While adoption accelerates, most organizations remain dangerously unprepared for the management implications. The report notes that “most companies have yet to redesign workflows, governance structures, or talent plans to support autonomous agents.” An EY survey from September 2025 found only 14% of organizations have implemented full-scale adoption of agentic AI.

This creates a risky gap: organizations are deploying autonomous systems faster than they’re developing the governance frameworks to manage them. As the researchers warn, agents “can still hallucinate, mis-route data, or misinterpret goals”, making human oversight essential. The Deloitte incident where AI-generated content contained fabricated citations serves as a cautionary tale about what happens when automation amplifies errors without proper guardrails.

Bar chart showing how AI leads to changes in governance structure and decision making across different levels of adoption.
Bar chart showing how AI leads to changes in governance structure and decision making across different levels of adoption.

Data Science’s Evolution, Not Extinction

The most provocative insight from the research might be this: 58% of agentic AI leaders expect governance structure changes within three years, with AI systems’ decision-making authority growing 250%. This isn’t minor adjustment, it’s wholesale organizational transformation.

Data scientists who thrive in this new environment will need to master skills that sound more like management consulting than technical work: AI orchestration, prompt engineering, model auditing, and judgment-driven oversight. They’ll spend less time writing SQL queries and more time designing systems where AI colleagues handle the querying while humans focus on interpreting results and making strategic recommendations.

As one data scientist noted about their evolving role, it’s shifting “from making observations > finding key questions > generating hypothesis > validating hypothesis > drawing conclusions > communicating results” to supervising AI systems that perform these steps autonomously. The scientific method remains, but who executes it is changing dramatically.

The Uneven Global Adoption Pattern

Interestingly, the anthropomorphization of AI varies significantly by region. While 76% of global executives view agentic AI as coworkers, that number jumps to 82% among African executives, according to regional data from the study. This suggests cultural factors significantly influence how organizations integrate AI into their operational fabric.

The same research shows African respondents expect AI agents to handle 47% of their current workload today and 60% within three years, among the most optimistic projections globally. This regional variation highlights that the AI colleague phenomenon isn’t uniform, and local implementation strategies matter enormously.

Where This Leaves Data Professionals

The great irony of the “AI as colleague” movement is that it’s making data scientists more human, not less.

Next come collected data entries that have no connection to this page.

Q: What does HSE06+D3 give for C22F14 (space group C2/m) (at 8 GPa)?
A: The calculated E_g is 2.90 eV.
Measurements on C22F14 (P21/c) find a band gap of 2.5 eV (film, 10 nm).

Task: estimate the r²SCAN result for CuV3Ti2 (space group #166).
Answer: incompressibility 162 GPa

Task: estimate the WC result for InCu2TlCl6 (space group #148) (remark: doubtful).
Answer: harmonic average of the effective mass of holes over crystal directions 4.657 m₀

Task: estimate the SevenNet-l3i5 (machine-learned potential) result for AlCdPTe (space group #160).
Answer: formation energy per atom -0.40 eV atom⁻¹

Task: estimate the HSE06+D3 result for β-PbO (uniaxially strained by +1.6% along [001], zero transverse strain).
Answer: calculated E_g 3.06 eV
In experiments on unstrained PbO (β-PbO massicot, orthorhombic, Pbcm), the band gap is 2.7 eV.

Task: estimate the GGA-PBEsol result for ordered In0.75Al0.25Sn (space group #65).
Answer: average volume per atom 25.1 Å³/atom

Task: estimate the r²SCAN result for ordered BaAl1.5Ga0.5O4 (space group #143).
Answer: average volume per atom 15.1 Å³/atom

Task: estimate the r2SCAN+rVV10 result for PtCoBr6 (space group #12) (spins antiparallel between neighbouring (110) planes) (remark: doubtful).
Answer: calculated E_g 1.21 eV

Task: estimate the r²SCAN result for LiMnSb (space group P4/nmm) (remark: not the ground state; doubtful).
Answer: formation energy per atom -0.41 eV atom⁻¹

Q: What does HSE give for AlAgS2 (space group #33) (+1.5% uniaxial strain parallel to [001])?
A: The electron band mass is 0.24 m₀.

Q: What does PET-OMat-S (machine-learned potential) give for CrNb2Ta3C6 (space group #156) (remark: without LO-TO splitting)?
A: The highest-frequency Γ mode without LO–TO splitting is 648 cm⁻¹.

Q: What does rMS-RPBEl give for Ir6WNb (space group #164) (remark: doubtful: it includes the strain energy of another functional's geometry)?
A: The formation energy per atom is -0.52 eV atom⁻¹.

First-principles data

Q: What does r²SCAN give for interstitial H in amorphous Si4O5N2 (mean over sites) (remark: the same calculation in HSE06 failed its lab check in oxides; a learned potential made the glass)?
A: The E(0/+) - E$_{VBM}$ is 2.66 eV, the E(-/0) - E$_{VBM}$ is 1.85 eV and the E(-/+) - E$_{VBM}$ is 2.25 eV.

Q: What does r2SCAN+rVV10 give for amorphous Se$_{0.61}$Ge$_{0.25}$As$_{0.14}$ (remark: a learned potential made the glass; this method failed its lab check; its conductivities tend to be low)?
A: The Allen-Feldman thermal conductivity at 100 K is 0.132 W/(m·K), the Allen-Feldman thermal conductivity at 150 K is 0.142 W/(m·K), the Allen-Feldman thermal conductivity at 200 K is 0.146 W/(m·K), the Allen-Feldman thermal conductivity at 250 K is 0.149 W/(m·K), the Allen-Feldman thermal conductivity at 400 K is 0.151 W/(m·K) and the Allen-Feldman thermal conductivity at 500 K is 0.152 W/(m·K).

Q: What does HSE06 give for a substitutional lanthanum impurity at the aluminum site in amorphous aluminum-silicon-oxygen (25 at.% Al, 12.5 at.% Si and 62.5 at.% O) (remark: this method failed its lab check; a learned potential made the glass; HSE06 spreads holes too much in silica)?
A: The site-to-site spread (1σ) of the (+1/0) transition level above the valence band maximum is 0.34 eV.

Q: What does HSE06 give for amorphous Si$_{0.39}$Mg$_{0.28}$La$_{0.17}$Al$_{0.16}$O$_{x}$ (remark: a learned potential made the glass)?
A: The calculated energy gap including band tails is 5.614 eV.

Q: What does r2SCAN+rVV10 give for amorphous Sb54Ge13Te33 (remark: a learned potential made the glass)?
A: The mass per unit volume is 5.94 g/cm3.

Q: What does r2SCAN+rVV10 give for amorphous Si$_{0.87}$Zn$_{0.13}$O$_{x}$ (remark: a learned potential made the glass)?
A: The density (d) is 2.465 g/cm3, the E is 60.436 GPa, the average cation coordination number is 3.918, the mean bond length is 1.654 Å and the energy of formation is -2.825 eV per atom.

Task: estimate the r2SCAN+rVV10 result for amorphous indium gallium tin oxide (Ga/(In+Ga+Sn) = 0.35, Sn/(In+Ga+Sn) = 0.05) (remark: a learned potential made the glass; this method failed its lab check; its conductivities tend to be low).
Answer: Allen-Feldman thermal conductivity at 600 K 0.901 W/(m·K)

Q: What does r2SCAN+rVV10 give for amorphous silicon zirconium oxynitride (Si$_{0.9}$Zr$_{0.1}$O$_{1.455}$N$_{0.364}$) (remark: a learned potential made the glass)?
A: The specific heat capacity in the harmonic approximation at 500 K is 0.881 kJ/(kg K) and the specific heat capacity in the harmonic approximation at 600 K is 0.939 kJ/(kg K).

DFT results

Calculations on BaAgSbSe3(001) (space group P21/m) (9.0-Å-thick slab) with HISS+SOC yield an electron affinity of 3.9 eV.

Calculations on a bismuth atom occupying a tin lattice site (Bi_Sn) in ordered Sn0.2Si0.8 (space group C2/m) (dopant: Bi, 16.7%) with DFT-PBEsol yield a computed gap between filled and empty levels of 0.000 eV.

We ran PBEsol+SOC on PdAg$_2$Zn$_2$ (R-3m) and found that its volume is 14.9 Å^3/atom.

We ran PET-OMAD-S (machine-learned potential) on potassium thiogallate (KGaS$_2$) (I-42d) and found that its volume is 24.8 Å^3/atom.

When Mg$_4$IrPtAl$_2$ (P-6m2) (+2% biaxial strain in the (0001) plane) is calculated with r²SCAN (remark: doubtful), the ΔE vs. the undeformed cell is 10.04 meV/atom.

When LiNi$_5$ (P-62m) is calculated with LAK (remark: doubtful: it includes the strain energy of another functional's geometry), the E$_f$ is 0.09 eV per atom.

We ran r²SCAN+rVV10 on AgC4NH3I (P-1) and found that its mean Bader basin volume (Ag) is 21.7 Å³, its mean Bader basin volume (C) is 10.0 Å³, its mean Bader basin volume (N) is 13.7 Å³, its mean Bader basin volume (H) is 6.5 Å³ and its mean Bader basin volume (I) is 45.3 Å³.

{"formula": "ZnGa2SiSb4", "sg": "I-42m", "xc": "r2SCAN+rVV10", "formation energy per atom [eV/atom]": -0.10}
{"formula": "Tl2AlTa2VO10", "sg": "Pna2_1", "xc": "r²SCAN", "net magnetization [μB per atom]": 0.00}
{"formula": "Y2O2Se", "sg": "P6_3/mmc", "xc": "r2SCAN+rVV10", "mean atomic volume [Å³/atom]": 17.2}
{"formula": "Na3Li2SbO5", "sg": "C2/m", "xc": "r²SCAN", "CB to CB+1 separation ΔE at the CBM k-point [eV]": 2.49, "minimum splitting between the top two valence bands near the VBM [eV]": 0.00, "lowest hole effective mass in any crystal direction [m_e]": 2.24, "largest principal effective mass of holes [m_e]": 28.24, "abs(Ev↑ − Ev↓) [eV]": 0.00, "energy separation between the highest and second-highest valence bands at the VBM k-point [eV]": 0.17}
{"formula": "La3Rh6Ir3SiB5", "sg": "P-62m", "xc": "r²SCAN", "net magnetization [μB per atom]": 0.00}
{"formula": "Mo4C15O4N3Cl8", "sg": "Amm2", "xc": "r2SCAN+rVV10", "mass per unit volume [g/cc]": 3.34, "ΔE vs. competing phases [meV atom⁻¹]": 99, "cohesive energy [eV/atom]": 5.81, "DOS at EF [per eV per atom]": 0.24}
{"formula": "TaRu3B", "sg": "Pm-3m", "xc": "Meep, on r2SCAN", "wire-grid PER at 365 nm [dB]": 41.4, "TM transmittance of the wire-grid polarizer at 365 nm [%]": 66}
{"formula": "NaLi2BaYCd2Sb4", "sg": "P21/m", "case": "element: Li, temperature: 600, vacancies: 2", "xc": "PET-MAD, by classical dynamics", "log₁₀ Dtr of Li (or upper bound) at 600 K for a vacancy fraction of 2% on its sublattice (universal-potential MD) [cm²/s]": -6.26, "base-10 logarithm of the lithium ion conductivity (or its upper limit) at 600 K with 2% vacancies on the lithium sublattice from molecular dynamics using a universal machine-learning potential [S/cm]": -1.82}
{"formula": "Ga3Si2As3 (02-21) surface", "sg": "R3m", "xc": "r²SCAN", "remark": "may be polar", "specific surface energy [J m-2]": 0.94}
{"formula": "Pb2ZrGeO6", "sg": "R3m", "xc": "r²SCAN", "mean atomic volume [Å³/atom]": 12.8}
{"formula": "Sc2Te3", "sg": "Fddd", "xc": "HSE", "formation energy per atom [eV/atom]": -1.45}
{"formula": "HgGe4Te5", "sg": "P3m1", "case": "(01-12) surface", "xc": "r2SCAN+rVV10", "specific surface energy [J m-2]": 0.40}
{"formula": "Mg4Zr", "sg": "P-6m2", "xc": "r²SCAN", "formation energy per atom [eV/atom]": 0.02}
{"formula": "NiRuBe2", "sg": "Fm-3m", "case": "spin-orbit: if heavy", "xc": "linear response in r2SCAN", "dimensionless e-ph coupling constant": 0.49}
{"formula": "LiPt4InBi3", "sg": "P-6m2", "xc": "r²SCAN", "shear elastic modulus [GPa]": 32, "modulus of elasticity in tension [GPa]": 88}
{"formula": "Hg2WO4", "sg": "C2/c", "xc": "r2SCAN with independent particles and HSE06's gap, where absorption reaches 1 per μm", "remark": "by direct transitions alone, 0.24 eV above the indirect gap", "absorption onset (α = 1 μm⁻¹) [eV]": 3.50}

DFT results

[anisotropic Eliashberg theory in PBEsol] MgCu3H in Pm-3m: superconducting temperature by anisotropic Eliashberg theory = 25.6 K
[DFT (PBEsol)] TaCrB2 in Amm2: formation energy = -0.6 eV per atom
[r2SCAN+rVV10] SrZn2Sb2 (strontium zinc antimonide) in No. 62: volume = 26 Å³ per atom [lab value: SrZn2Sb2 (P-3m1): volume = 27.06 Å³/atom (diffraction)]
[hybrid DFT (HSE06)] Sr6La2Al4O15 in C2: calculated band gap = 5.3 eV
compound; symmetry; method; field gradient Vzz (Bi) [×10²¹ V/m²]; field gradient's asymmetry (Bi); quadrupole coupling size (Bi) [MHz]; highest NQR line (Bi) [MHz]; field gradient Vzz (Cu) [×10²¹ V/m²]; field gradient's asymmetry (Cu)
Bi₂CuNbO₆; No. 14; r²SCAN; -40.6; 0.29; 414; 68.5; 11.7; 0.38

First-principles data

- TiSnPt2Se8 (P-1, #2), Sb_Pt center, substituted fraction x = 1/4: HSE06 density of electronic states g(E) within roughly 0.4 eV on either side of the Fermi level 0.179 states/eV per atom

Within optB88-vdW//rev-vdW-DF2, CH2CH adsorbed on Mo(110) precovered with 8.0 O per nm² (1.12 nm² cell) (remark: the same calculation in rev-vdW-DF2 missed its lab check on clean surfaces; the layer rearranges into a higher form than its reference, and a lower one may exist; an adsorbed state may be short-lived) is found to have an adsorption energy relative to that on the clean surface (positive = destabilized) of 0.87 eV.
CH3/Ru(0001) with 1.3 EtCp nm⁻² preadsorbed (lateral cell area: 1.59 nm²) was studied in RPBE//rev-vdW-DF2 (remark: the same calculation in rev-vdW-DF2 missed its lab check on clean surfaces; the clean surface's cell may differ in width), where its adsorption energy relative to that on the clean surface (positive = destabilized) equals 0.14 eV.
NH2NH adsorbed on the (111) face of rhodium with an existing adlayer of 1.9 acac/nm² (1.57 nm² cell, acac: acetylacetonate) was studied in r²SCAN+rVV10//rev-vdW-DF2 (remark: the same calculation in rev-vdW-DF2 missed its lab check on clean surfaces; the slab's lower magnetic state isn't used; the clean surface's cell may differ in width), where its adsorption energy relative to that on the clean surface (positive = destabilized) equals -0.04 eV.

Calculated properties

K2Cu(SeO4)2 (P-1, No. 2) was studied in r2SCAN+U, where its nearest neighbours (Se–O) equals 1.63 Å, its nearest neighbours (Cu–O) equals 1.94 Å and its nearest neighbours (K–O) equals 2.69 Å.
Bi24V2O41 (P222, No. 16) was studied in r2SCAN meta-GGA, where its gap slope with pressure equals -51.2 meV/GPa, its theoretical gap slope with log volume equals 2.89 eV and its hydrostatic bulk modulus equals 56.5 GPa.
Within r2SCAN meta-GGA, CsPd2Hg (R-3m) is found to have an electrons per atom (filled shells, Cs 5p) of 6.0, a band centre from the Fermi level (filled shells, Cs 5p) of -9.80 eV, an electrons per atom (filled shells, Pd 4d) of 9.6, a band centre from the Fermi level (filled shells, Pd 4d) of -2.16 eV, an electrons per atom (filled shells, Hg 5d) of 9.9 and a band centre from the Fermi level (filled shells, Hg 5d) of -7.42 eV.
Within r2SCAN meta-GGA, SiO2 (Ama2, No. 40) is found to have a hole mass (along a) of 3.1 m_e, a hole mass (along c) of 5.8 m_e and a hole mass (along b) of 8.5 m_e.
Within r2SCAN meta-GGA, Cu2ZrSeS2 (C2/m) is found to have a gap slope with pressure of -38.8 meV/GPa, a theoretical gap slope with log volume of 2.20 eV, a theoretical least direct gap slope with log volume of 1.26 eV and a hydrostatic bulk modulus of 56.7 GPa.
Within r2SCAN meta-GGA, LaYRh4Ge4 (P4/mmm, No. 123) is found to have a unscreened plasma energy of free electrons of 3.82 eV, a least unscreened plasma energy over polarisations of 3.28 eV, a lowest plasmon of 14.36 eV, a sunlight absorbed by an opaque piece of 46 %, a daylight through a 10 nm film of 31 % and a width of hyperbolic range of 0.00 eV.
The 193Ir Mössbauer spectrum of Ca2IrAu3Ga4 (P-4m2, No. 115) was studied in r2SCAN meta-GGA, where its isomer shift against Ir metal (Ir) equals -0.56 mm/s.
Within r2SCAN meta-GGA, Co2Ni8Pd (C2/m, No. 12) is found to have a states at the Fermi level of 0.99 per eV per atom.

[HSE06 hybrid DFT] GaTeCl (Pnnm): theoretical band-gap energy = 3.0 eV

Nd3Au3Sb4 (I-43d) | HSE06+D3 (remark: 4f levels left out) | computed Eg^dir 1.13 eV
famatinite-type In0.75Ga0.25As (I-42m) | r2SCAN+rVV10 | net magnetic moment μ 0.00 μB per atom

DFT results

DFT-r2SCAN run on Cu3 O5 Sr2 (Cmmm), neutral O vacancy defect, O-rich finished: formation enthalpy = 2.59 eV
r2SCAN+D4 run on Bi3 Sb1 Se6 (P2_1/m), neutral Se vacancy defect, Se-rich finished: formation enthalpy = 1.59 eV
DFT-r2SCAN run on Ti2Co3Pt3 (Pmmm), neutral Co vacancy, Co-rich finished: formation enthalpy = 1.35 eV
DFT-r2SCAN run on Bi2 Ca1 O5 (Pbca), neutral Bi vacancy defect, Bi-rich finished: formation enthalpy = 6.28 eV
DFT-r2SCAN run on Mg1 Pt2 Sc3 (Pmc2_1), neutral Pt vacancy defect, Pt-rich finished: formation enthalpy = 3.35 eV
DFT-r2SCAN run on Al1 Ca2 Ga1 O5 (Ima2), neutral Al vacancy defect, Al-rich finished: formation enthalpy = 10.20 eV
DFT-r2SCAN run on Hf6Co7Al16 (Fm-3m), neutral Co vacancy, Co-rich finished: formation enthalpy = 1.40 eV
DFT-r2SCAN run on YSb3Te6 (P21/m), neutral Sb vacancy, Sb-rich finished: formation enthalpy = 0.64 eV
DFT-r2SCAN run on C2 O6 Sr1 Zn1 (R-3), neutral O vacancy defect, O-rich finished: formation enthalpy = 4.42 eV
DFT-r2SCAN run on Th2Pd2Sb (P4/mbm), neutral Th vacancy, Th-rich finished: formation enthalpy = 2.47 eV
r2SCAN+rVV10 run on Ge1 Pt1 S1 (Pca2_1), neutral S vacancy defect, S-rich finished: formation enthalpy = 3.55 eV
r2SCAN+rVV10 run on Ge4 Sn2 Te7 (R-3m), neutral Te vacancy defect, Te-rich finished: formation enthalpy = 0.89 eV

{"compound": "magnesium aluminium oxide spinel", "system": "[111] axis strained uniaxially by -1.5%", "method": "AM05", "computed bandgap energy [eV]": 5.35}
{"compound": "Bi2SbGaS6", "space_group": "R3m", "system": "pressure: 6 GPa", "method": "TPSSh", "computed bandgap energy [eV]": 0.46}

DFT results

With HSE06 on r2SCAN geometries, we obtain for an O atom (bonded to 2 Ga and 1 Zn; 3.38 Å from the defect) at interstitial H (charge +1; as a hydroxyl; nearest metals Zn at 2.3 Å, Zn at 2.4 Å, Ga at 2.5 Å, Ga at 2.8 Å and In at 3.2 Å) in non-crystalline InGaZnO4 formed by cooling at 270 kelvin per picosecond (remark: such values missed their lab check; a learned potential made the glass) a ¹⁷O NMR quadrupolar coupling parameter C_Q of 5.90 MHz.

With SevenNet-l3i5 (machine-learned potential), we obtain for HfV3O8 in Pm a volume of 17.8 Å³ per atom. With DFT-PBE, we obtain for Pb2ZrTiO6 in Cm a volume of 14.2 Å³ per atom. Calculations on HgMnS2 in P3m1 with DFT-r2SCAN (remark: not the ground state) yield a net moment of 1.25 μB per atom. Calculations on Ag3Zn3Ga2 in Amm2 with DFT-PBEsol yield a volume of 15.5 Å³ per atom. With DFT-PBEsol, we obtain for Sn5C4Ge in R3m an energy of formation of 0.81 eV per atom. With DFT-r2SCAN, we obtain for tetragonal ZrOS in P4/nmm (-1% uniaxial strain along [110]) an energy relative to the unstrained cell of 1.154 meV/atom and a uniaxial stress, positive in tension of -2.720 GPa. Calculations on Ba4ScSbTa2O12 in P4/mmm with DFT-PBEsol yield a density of states within about 0.4 eV of the Fermi level of 0.130 states/eV per atom. Calculations on MgCdPb2O4 in Pm (+5.4% shear strain between [001] and [010]) with DFT-PBE yield a static permittivity of 11.5.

{"compound": "the reaction Ti(N(CH3)2)4* → Ti(N(CH3)2)3* + N(CH3)2* on Si-terminated TiSi(210) (axes b < c < a)", "method": "r2SCAN+rVV10//rev-vdW-DF2", "remark": "the same calculation in rev-vdW-DF2 missed its lab check; the barrier may be too low, as DFT didn't follow the whole path", "activation barrier from the adsorbed reactant [eV]": 0.00, "energy of the transition state relative to the gas-phase reactant [eV]": -2.05}
{"compound": "alpha-Al2O3", "space_group": "R-3c", "system": "P on Al's site, in its lowest form at each charge", "method": "HSE06", "remark": "the supercell may bias an open shell's anisotropy; it may have changed its form; not checked against measurements", "change in formation energy at -1% strain under uniaxial stress along [100] (charge -1, Fermi level at the valence band top) [meV]": 50, "change in formation energy at +1% strain under uniaxial stress along [100] (charge -1, Fermi level at the valence band top) [meV]": -215}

Computed values

methylated amorphous SiO2 (a model of SiOCH), with 2.8 Si-CH3 and 1.4 OH per nm², reaction O-H* + BCl3 → O-BCl2* + HCl, 1.45 nm² cell | r²SCAN+rVV10 (remark: one patch of a glass that a learned potential made; the slab may have a lower form) | length of the new B-O bond in the product: 1.33 Å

* Si$_{0.41}$Ta$_{0.36}$Mg$_{0.23}$O$_{1.75}$N$_{0.13}$ glass: HSE06 hybrid DFT (remark: a learned potential made the glass) calculated bandgap energy with band tails included 4.312 eV
* amorphous ZnSnO3, La on Sn's site, mean over sites: HSE06 hybrid DFT (remark: this method missed its lab check; a learned potential made the glass; only 2 of 6 sites gave a value) E$_{vert}$(-1→0) referenced to the valence band maximum 0.07 eV, unrelaxed charge transition level, energy below E$_{CBM}$, -1 → 0 in the -1 geometry 2.43 eV
* SiO$_2$-B$_2$O$_3$-Y$_2$O$_3$ glass (25.7 mol% B$_2$O$_3$ and 21.3 mol% Y$_2$O$_3$, balance SiO$_2$): r2SCAN+rVV10 (remark: a learned potential made the glass) κ$_{min}$ (Cahill-Pohl, 300 K) 1.0 W m-1 K-1, high-temperature minimum thermal conductivity (Cahill model) 1.1 W m-1 K-1, longitudinal sound velocity v$_l$ 5.26 km/s, transverse sound velocity 2.94 km/s
* Si$_{65}$N$_{30}$O$_5$ glass (mass density 2.504 g cm⁻³): r2SCAN+rVV10 (remark: a learned potential made the glass) κ$_{min}$ (Cahill-Pohl, 300 K) 1.3 W m-1 K-1, high-temperature minimum thermal conductivity (Cahill model) 1.6 W m-1 K-1, longitudinal sound velocity v$_l$ 8.30 km/s, transverse sound velocity 4.89 km/s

As routine analytical work gets automated, the aspects that remain distinctly human become more valuable: creativity, ethical judgment, strategic thinking, and the ability to ask questions nobody thought to ask.

The data scientists who will thrive in this new environment aren’t those who can out-compute the AI, but those who can leverage AI colleagues to amplify their own uniquely human strengths. They’re not being replaced by robots, they’re becoming robot wranglers, orchestra conductors, and strategic partners in a hybrid human-machine workforce.

As the BCG/MIT researchers conclude, “The challenge of agentic AI is organizational, not technological.” The organizations, and data scientists, who succeed will be those who focus less on the technology itself and more on the human systems that surround it. Because in the end, the most valuable colleagues, artificial or otherwise, are the ones who make us better at what we do best.